I am a youth choir survivor. This may not initially sound like a big deal, but, it is. You know, youth choirs…think cheesy music and choreography. Sort of like Up With People, just not as “polished.” My first (that’s right, there was more than one!) choir was called Harmony, Inc. It was a youth choir that got together for a month every summer to rehearse and tour and evangelize the vastly pagan area of our country called the Midwest. Of course, we had thousands of converts. 😉
It was during one of these tours that I met a brassy soprano named Laura. Laura was everything a young gay boy could hope for in a “girlfriend.” She was big, both in size and personality. She styled her overly-curled blonde hair so that the back of her hair was hanging over her forehead. She was sort of like an early 80s version of Madonna, only on steroids. Clearly from the moment we met, we were destined to be together. In many ways, she was one of the most bizarre looking people I had ever seen. Laura was a misfit–truly, one of my peeps. So, of course, we instantly hit it off. Most important to this story, however, Laura was a drama queen. Literally. She was the president of her Thespian troupe. So, it is no surprise that our whirlwind relationship had all the workings of a Shakespearean tragedy. Our love was not to be…

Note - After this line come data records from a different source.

First-principles data

Formula, Space group, Functional, Result
trigonal Zr3O, "P-31m, no. 162", "PBEsol, quasi-harmonic to first order", mean linear thermal expansion at 300 K by PBEsol 7.3 10⁻⁶/K; mean linear thermal expansion from 300 to 1000 K by PBEsol 8.1 10⁻⁶/K; mean Grüneisen parameter at 300 K by PBEsol 1.41
orthorhombic BaAu4Cd2, "Pnnm, no. 58", "PBEsol, quasi-harmonic to first order", mean linear thermal expansion at 300 K by PBEsol 17.3 10⁻⁶/K; mean linear thermal expansion from 300 to 1000 K by PBEsol 17.6 10⁻⁶/K; mean Grüneisen parameter at 300 K by PBEsol 2.33; thermal pressure coefficient at 300 K by PBEsol 4.35 MPa/K
orthorhombic Ni3Si6As2P7, "Imm2, no. 44", "PBEsol, quasi-harmonic to first order", mean linear thermal expansion at 300 K by PBEsol 2.8 10⁻⁶/K; mean linear thermal expansion from 300 to 1000 K by PBEsol 4.0 10⁻⁶/K; mean Grüneisen parameter at 300 K by PBEsol 0.45; thermal pressure coefficient at 300 K by PBEsol 0.90 MPa/K
orthorhombic Ca3Zn4Ga7, "Immm, no. 71", "PBEsol, quasi-harmonic to first order", mean linear thermal expansion at 300 K by PBEsol 22.2 10⁻⁶/K; mean Grüneisen parameter at 300 K by PBEsol 1.83; thermal pressure coefficient at 300 K by PBEsol 3.95 MPa/K
cubic ScRu2Al, "Fm-3m, no. 225", "PBEsol, quasi-harmonic to first order", mean linear thermal expansion at 300 K by PBEsol 9.3 10⁻⁶/K; mean linear thermal expansion from 300 to 1000 K by PBEsol 10.1 10⁻⁶/K; mean Grüneisen parameter at 300 K by PBEsol 1.86
B2 LaMg, "Pm-3m, no. 221", "PBEsol, quasi-harmonic to first order", mean linear thermal expansion at 300 K by PBEsol 13.1 10⁻⁶/K; mean linear thermal expansion from 300 to 1000 K by PBEsol 14.1 10⁻⁶/K; mean Grüneisen parameter at 300 K by PBEsol 1.03; thermal pressure coefficient at 300 K by PBEsol 1.40 MPa/K
cubic PaHfMo2, "Fm-3m, no. 225", "PBEsol, quasi-harmonic to first order", mean linear thermal expansion at 300 K by PBEsol 9.1 10⁻⁶/K; mean linear thermal expansion from 300 to 1000 K by PBEsol 9.6 10⁻⁶/K; mean Grüneisen parameter at 300 K by PBEsol 2.05
Zr5Bi3Sb, P63/mcm, "PBEsol, quasi-harmonic to first order", mean linear thermal expansion at 300 K by PBEsol 11.6 10⁻⁶/K; mean linear thermal expansion from 300 to 1000 K by PBEsol 12.0 10⁻⁶/K; mean Grüneisen parameter at 300 K by PBEsol 2.02; thermal pressure coefficient at 300 K by PBEsol 3.63 MPa/K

Following a particularly emotional choir rehearsal, she approached me and said, “We’ve lost our spark.”
“Huh?” (I was like totally articulate in high school)
“You know, when we first met, there was a spark between the two of us…well, it’s gone.”
“Are we breaking up?”
“Let’s just be friends.”
It was at this point that I first mastered the fine art of holding a grudge. I also learned how to so completely ignore someone that it caused them acute pain. At least, in my head, that was the case. I continue, to this day, to excel at both of these skills.
If Laura wanted to “just be friends,” I would kill her with my glares or lack thereof. I’d teach her a real life lesson: Don’t mess with a confused gay teenage boy. I have a feeling I wasn’t the only one to teach her that lesson. Somehow, I managed to survive the following weeks by pouring my angst into the music. I could force the tears out at the height of a song. Unfortunately, so could my ex-girlfriend. It became a weeping contest. All would see that I was truly a spiritual person who had been through a lot–more than Laura. It all was really great drama. At least, until the director approached us after one of our concerts and asked if we could “control our emotions” just a little bit. How embarrassing for him–trying to stifle our pain. I’d direct my venom at him.
That would free me from being mad at Laura. We bonded over our hatred of the choir director. Of course, we became best friends.